New Orleans Advocate: Dr. Seuss collection gives a tip of the hat to famed children’s author’s inspiration
Reprinted from New Orleans Advocate
By Kimberley Singletary
Special to The Advocate
The sun did not shine.
it was too wet to play.
so we sat in the house
all that cold, cold, wet day.
In the classic children’s book, “The Cat in the Hat,” a pair of bored kids are entertained, and then alarmed, by the sudden arrival of a mischievous cat. The talking prankster famously possesses a tall, striped hat … and it appears he wasn’t the only one.
It turns out legendary children’s author Theodore Seuss Geisel, who wrote under the name Dr. Seuss, had his own oddball collection of headwear — a source of inspiration that is finally coming to light through a nationally touring exhibition called “Hats Off to Dr. Seuss!”
The exhibition will be on display at the AKG Gallery in New Orleans, from Jan. 15 through Feb. 14, featuring a unique collection of hats and never-before-seen artwork by Seuss. Admission is free.
“This whole thing started when I was at the Dr. Seuss estate in La Jolla, California, one day with his widow, Audrey,” said Bill Dreyer, director and curator of The Art of Dr. Seuss. “We were standing in this library of floor-to-ceiling book shelves and she asked me, ‘Bill, do you want to see the hat closet?’
“She then walked over to one of the walls, and it was like something out of a James Bond movie. All of a sudden the wall moved and exposed a hidden room filled with several hundred hats.”
Dreyer learned that Seuss had been a collector of hats since the 1930s. According to his sister, Marnie, the author’s headwear collection often inspired his writings.
Such was the case, she said, with the second of the 44 children’s books he wrote, “The 500 Hats of Bartholomew Cubbins,” which celebrated its 75th anniversary in 2013 with the premiere of the Hats Off to Dr. Seuss! exhibition at the New York Library.
In that book, a peasant named Bartholomew is ordered by the king to take off his hat. But as he takes it off, another hat is revealed beneath it — and another, and another.
“Far beyond their functionality, hats were the accent — the exclamation point — on a person’s behavior,” explains the exhibit’s website. “They could entertain, delight and embellish, even tease and taunt, but most of all, hats helped Dr. Seuss deliver a world of life-changing inspiration.”
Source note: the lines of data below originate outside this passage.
Simulation summary

With r²SCAN+rVV10, we obtain for interstitial Ca in HgCdTe2 (R3m) a change in total magnetic moment of the cell on adding one Ca atom of 0.00 Bohr magnetons.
First-principles data

Q: What does r2SCAN+D4 give for Bi1 Ge1 Te3 (space group R-3, rhombohedral)?
A: The density is 6.42 g/cm³.

Task: estimate the r2SCAN result for Ba1 O4 Ru1 (space group P2_1/c, monoclinic).
Answer: bulk modulus 49 GPa

Task: estimate the RPBE result for the (101) surface of YCoSn (space group Pnma).
Answer: adsorption energy of Cl by RPBE -2.354 eV

Q: What does r2SCAN give for Bi12CoIn3O28 (space group C2)?
A: The shear modulus is 51 GPa and the Young's modulus is 132 GPa.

DFT results

Formula & Functional & Remark & Result \\
\hline
Pd(111)–BaO(001) (rock salt structure) interface & r2SCAN+rVV10 with HSE06 band edges & - & electron barrier height 1.95 eV \\
Ti$_{3}$Au on CdTe(001) & r2SCAN with HSE06 band edges & this method failed its lab check & electron barrier height 0.37 eV; hole barrier height 0.87 eV \\
ScPt on Ga$_{2}$AsP(001) & r2SCAN with HSE06 band edges & this method failed its lab check & electron barrier height 0.79 eV; hole barrier height 1.02 eV \\
tetragonal Ba$_{3}$In$_{2}$O$_{6}$(001) with a cubic Au(100) overlayer & r2SCAN+rVV10 with HSE06 band edges & this method failed a lab check: a barrier's change between two metals on one substrate & electron barrier height 0.10 eV; hole barrier height 2.01 eV \\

Bartholomew Cubbins’ stack of caps wasn’t that far-fetched for the hat-loving author.
“Originally there were almost 500 hats in his collection,” Dreyer said. “But only around 150 are still in existence. Of those, I chose 26 and have packaged them in a custom steamer trunk.”
It almost goes without saying that the collection includes what is possibly the most iconic hat ever, a red and white number belonging to a certain rambunctious feline.
The second part of the exhibition exposes another Seuss secret.
“Every night, from when he was in his 20s I think, Seuss would stay up painting,” Dreyer says. “He loved to paint, but he rarely ever showed his paintings to anyone, telling his wife she could do that when he was gone.”
To honor his wishes, while still protecting the originals, Audrey Geisel has agreed to share a series of “Secret Art” — authorized estate editions adapted and reproduced from her husband’s original paintings, drawings and sculpture.
In addition to the results of late-night painting sessions, visitors will also see sculptures, including a life-size bronze of the Cat in the Hat, and what Dreyer considers the gem of the collection, a series of what he calls “unorthodox taxidermy” — three-dimensional Seuss creatures created from original sculptures Theodore Geisel began as early as the 1930s.
A total of 50 to 60 artworks will be on display.
The exhibit, Dreyer says, has something to delight Seuss fans of all ages, while also offering a more complete vision of this legendary figure.
“Seuss had another side to his artistic career,” he says. “These are painting and sculptures of such an elaborate imagination that stretch well beyond all pre-conceived notions of the good doctor.”
“Then he shut up the things in the box with the hook.
and the cat went away with a sad kind of look.”